Measuring and Teaching Character Skills

I’ve written before about the Character Assessment Initiative (Charassein) at the University of Arkansas, headed by my colleague Gema Zamarro.  This post provides an update about the strong progress they are making with their research.

First, the paper by Collin Hitt, Julie Trivitt, and Albert Cheng that I’ve been telling you about for more than two years is now being published in the Economics of Education Review.  Getting into a top journal takes time, but this paper certainly deserves high placement.  In this paper, Hitt, Trivvit, and Cheng demonstrate across several longitudinal data sets that students who are more non-responsive to survey questions (skipping items or saying “don’t know”) have significantly lower educational attainment and fare less well in the labor market, even after controlling for a broad set of background characteristics and cognitive measures.  Essentially, this paper validates that item non-response is a useful proxy for character skills (probably conscientiousness) and is predictive of later life outcomes.

Second, Albert Cheng and Gema Zamarro have a new paper that demonstrates that teachers actually alter student character skills.  In particular, they look at data from the MET Project in which students were randomly assigned to teachers in the second year of the study.  They find that teachers who themselves have weaker character skills during the first year of the study, as measured by non-responsiveness or careless responses on surveys, weaken the character skills of the students experimentally assigned to them during the second year of the study.  Conversely, teachers who model higher levels of conscientiousness improve the character skills of their students.

This teacher ability to affect student character skills in not related to their ability to improve math and reading test performance.  So teachers who are great at building character skills may not be the same ones who are great at conveying math and reading.  Students are more successful when they learn both cognitive and non-cognitive skills.  If we focus only on retaining and rewarding teachers or schools that do one, students may miss out on having teachers or schools that are good at the other.
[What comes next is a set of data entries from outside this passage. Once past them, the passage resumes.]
First-principles data

At the r²SCAN level, MnKF4 [C2/c] (remark: the magnetic order is undecided) shows a site magnetic moment (max.) of 3.21 μ_B, a magnetization of 0.54 T and a lowest energy among non-FM spin configurations, referenced to FM of 0.0 meV per magnetic atom. In the lab, MnKF4 (P21/c) shows an ordered moment of 3.06 μB (for Mn, low temperature, neutron diffraction). At the r²SCAN+U level, Mn3WO6 [R3] shows a site magnetic moment (max.) of 4.19 μ_B, a magnetization of 0.51 T and a lowest energy among non-FM spin configurations, referenced to FM of -33 meV per magnetic atom. In the lab, Mn3WO6 (R3) shows an ordered moment of 4.4 μB (Ni3TeO6-type, for Mn, 5 K, neutron powder diffraction). According to GGA-PBE, PdMnAs [F-43m] has a site magnetic moment (max.) of 3.85 μ_B, a magnetization of 0.88 T, an abs(P(EF)) of 54 % and a lowest energy among non-FM spin configurations, referenced to FM of 135 meV per magnetic atom. At the GGA-PBEsol level, K2NbP2 [Ibam] (remark: the magnetic order is undecided) shows a site magnetic moment (max.) of 0.50 μ_B, a magnetization of 0.00 T, an abs(P(EF)) of 0.0 % and a lowest energy among non-FM spin configurations, referenced to FM of -2 meV per magnetic atom. At the r²SCAN level, Fe2CuTl2Li3Se6 [P2] shows a site magnetic moment (max.) of 3.32 μ_B and a magnetization of 0.00 T. At the r²SCAN+U level, TlMn2OF7 [Imm2] (remark: the magnetic order is undecided) shows a site magnetic moment (max.) of 3.31 μ_B, a magnetization of 0.63 T and a lowest energy among non-FM spin configurations, referenced to FM of 1 meV per magnetic atom. At the r²SCAN level, CuNiMn2As2 [P-4m2] shows a site magnetic moment (max.) of 3.97 μ_B, a magnetization of 1.12 T, an abs(P(EF)) of 100 % and a lowest energy among non-FM spin configurations, referenced to FM of 110 meV per magnetic atom. According to PBE+U, Cr3BaO6 [C2/m] (remark: the magnetic order is undecided) has a site magnetic moment (max.) of 2.31 μ_B, a magnetization of 0.66 T, an abs(P(EF)) of 100 % and a lowest energy among non-FM spin configurations, referenced to FM of 1 meV per magnetic atom.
DFT-PBEsol run on WCoPt6 (Fmmm, No. 69) finished: average DOS within approximately ±0.2 eV of the Fermi level = 0.877 states/eV per atom, spin polarization around the Fermi energy = -19.52 %, maximum site-projected spin moment = 1.681 μ_B
PBEsol+SOC run on CaAuZn2Ge (I4mm, No. 107) finished: average DOS within approximately ±0.2 eV of the Fermi level = 0.335 states/eV per atom
DFT (LDA) run on 1T-palladium ditelluride finished: average DOS within approximately ±0.2 eV of the Fermi level = 0.489 states/eV per atom, ⟨v_F⟩ = 6.425 10⁵ m/s
SCAN+rVV10 run on Ir2Ni4Sn2C (P4/mmm, No. 123) finished: average DOS within approximately ±0.2 eV of the Fermi level = 0.613 states/eV per atom
AM05 run on Sr2RhPtSi2 (P-4m2), on the lattice of Sr2RhCoSi2 finished: average DOS within approximately ±0.2 eV of the Fermi level = 0.364 states/eV per atom
DFT-PBEsol run on Co4PtAl5 (P4/mmm, No. 123), +0.8% biaxial strain in the (001) plane finished: average DOS within approximately ±0.2 eV of the Fermi level = 0.411 states/eV per atom, energy relative to the unstrained structure = 1.272 meV per atom, mean in-plane stress (negative in compression) = 2.124 GPa
AM05 run on RuCu3Al3 (R3m), +2% uniaxial strain along [11-20], other dimensions held finished: average DOS within approximately ±0.2 eV of the Fermi level = 0.540 states/eV per atom
vdW-DF2 run on LaCu2Ga2 (P4/nmm), on the lattice of LaIr2Ga2 finished: average DOS within approximately ±0.2 eV of the Fermi level = 0.710 states/eV per atom
DFT-PBEsol run on SnGe (C2/m, No. 12), -3.6% biaxial strain in the (010) plane, other dimensions held finished: average DOS within approximately ±0.2 eV of the Fermi level = 0.387 states/eV per atom, energy relative to the unstrained structure = 35.01 meV per atom, mean in-plane stress (negative in compression) = -7.636 GPa
HSE06+D3(BJ) run on SbSe2 (R-3m, No. 166) finished: average DOS within approximately ±0.2 eV of the Fermi level = 0.488 states/eV per atom
TM run on Ta2Co (I4/mcm, No. 140), -2% biaxial strain in the (110) plane (remark: doubtful: the average over energy may be far from the value at the Fermi level itself, and can even change the other way) finished: average DOS within approximately ±0.2 eV of the Fermi level = 0.843 states/eV per atom
DFT (LDA) run on KSc2Cl6 (P-31m, No. 162), on the lattice of KSc2Br6 finished: average DOS within approximately ±0.2 eV of the Fermi level = 1.320 states/eV per atom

| Compound | Symmetry | System | Method | Result |
|---|---|---|---|---|
| Sc2Ti2O7 | C2/m, no. 12 | under uniaxial strain of +1.5% in the [100] direction | DFT-PBEsol | longest Sc–neighbour distance in the first coordination sphere 2.175 angstrom; mean lateral strain ε_lat -0.624 % |
| NaMnVF6 | P42nm | +1% biaxial strain in the (001) plane | DFT (r2SCAN) | largest atomic spin magnetic moment 4.605 Bohr magnetons; strain energy per atom 0.671 meV/atom; half-trace of the in-plane stress tensor (compression negative) 1.201 GPa |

Computed values

Within r2SCAN+rVV10, cubic Os2SnTi (211) (space group #225) is found to have an E_surf of 2.88 J/m².
Within r²SCAN, orthorhombic PdY2 (112) (space group #62) is found to have an E_surf of 1.12 J/m².
Within r²SCAN, orthorhombic As3InO12Sc2 (100) (space group #74) is found to have an E_surf of 0.64 J/m².
monoclinic N20Na5Ta12 (51-3) (space group #12) was studied in r²SCAN, where its E_surf equals 1.01 J/m².
tetragonal B2BeP4Si (100) (space group #82) was studied in r²SCAN, where its E_surf equals 1.57 J/m².
trigonal BaSn2Te2 (11-21) (space group #164) was studied in r2SCAN+rVV10 (remark: perhaps lowered by a distortion), where its E_surf equals 0.45 J/m².
cubic NNi3Pt (111) (space group #221) (NSP calculation) was studied in GGA-PBEsol, where its E_surf equals 2.01 J/m².
Within r²SCAN, orthorhombic Ni4RuY (111) (space group #65) is found to have an E_surf of 2.16 J/m².
tetragonal Hf2Ir2Y (103) (space group #139) was studied in r²SCAN, where its E_surf equals 1.71 J/m².
orthorhombic rubidium germanium chloride (201) (space group #33) was studied in r2SCAN+rVV10, where its E_surf equals 0.19 J/m².
orthorhombic CaGa2Pt (041) (space group #63) was studied in r²SCAN, where its E_surf equals 1.04 J/m².
orthorhombic CoFeTi (101) (space group #74) was studied in r²SCAN, where its E_surf equals 2.64 J/m².
Within r2SCAN+rVV10, the (010) surface of Sr8Zn4Ta3SbO20F4 (space group P-1) is found to have an E_surf of 1.26 J/m².
Within r2SCAN+rVV10, orthorhombic Cl4Cs2Ge (201) (space group #62) is found to have an E_surf of 0.21 J/m².
Within r2SCAN+rVV10, π-tin monoselenide (201) is found to have an E_surf of 0.40 J/m².
Within r2SCAN+rVV10, ε-Cu3Sn (121) (space group #59) is found to have an E_surf of 1.33 J/m².
Within r²SCAN, trigonal GeS4SeZr2 (11-20) (space group #156) is found to have an E_surf of 0.70 J/m².
cubic AlLiRh2 (111) (space group #225) was studied in r²SCAN, where its E_surf equals 2.00 J/m².
monoclinic CoNiSi2 (10-1) (space group #4) (NSP calculation) was studied in GGA-PBEsol, where its E_surf equals 1.63 J/m².
Within r²SCAN, hexagonal Al3C3Pr (10-10) (space group #187) (remark: may be polar) is found to have an E_surf of 1.76 J/m².
Within r²SCAN, rhombohedral Ag2MgS6Se2Sn3 (01-12) (space group #166) (remark: may be polar) is found to have an E_surf of 0.50 J/m².
Within r²SCAN, monoclinic O5SbTa (11-1) (space group #14) is found to have an E_surf of 1.23 J/m².
tetragonal zinc germanium nitride (210) (space group #115) was studied in r²SCAN, where its E_surf equals 2.10 J/m².
orthorhombic Ag2Sc3Zn2 (100) (space group #71) was studied in r²SCAN, where its E_surf equals 1.27 J/m².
Computed values

Q: What does HSE06+D3(BJ) give for C16H11ClO (space group P1) (remark: doubtful)?
A: The conduction-band effective mass is 5.54 m0.

Task: estimate the GGA-PBEsol result for lanthanum lutetium oxide (space group P3m1, No. 156) ((112̄0) biaxial strain, ε_∥ = +1.6%, ε_⊥ = 0).
Answer: conduction-band effective mass 1.05 m0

Compound; Case; Functional; Remark; +1/0 trap level above the valence band edge of 4H-SiC [eV]
hydrogen interstitial near the interface of nitrided SiO2 on polar 4H-SiC surfaces; 1.5 Å into the amorphous SiO2 from interface 1, the Si face, (0001), of 4H-SiC against nitrided SiO2, bonded to 1 C at charge +2, bonded to 1 C at charge -1; r2SCAN; "one site in one model; includes a wider rearrangement of the stack; not converged with the cell's size; the same calculation in HSE06 missed its lab check"; 1.10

Hf2S2SeTe (space group Pm) by r2SCAN+D3(BJ) => cell volume per atom 25.2 Å3/atom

I hope it’s not another two years until you see this new Cheng and Zamarro paper in a top journal.  Now that their measure has been validated by the EER piece, future publications should come more quickly.  And Albert is himself headed to great things as he completes his Ph.D. and begins a post-doc at Harvard next year.  Keep you eye on him and this line of research on using survey responsiveness and carelessness as measures of character skills with strong predictive power for student success.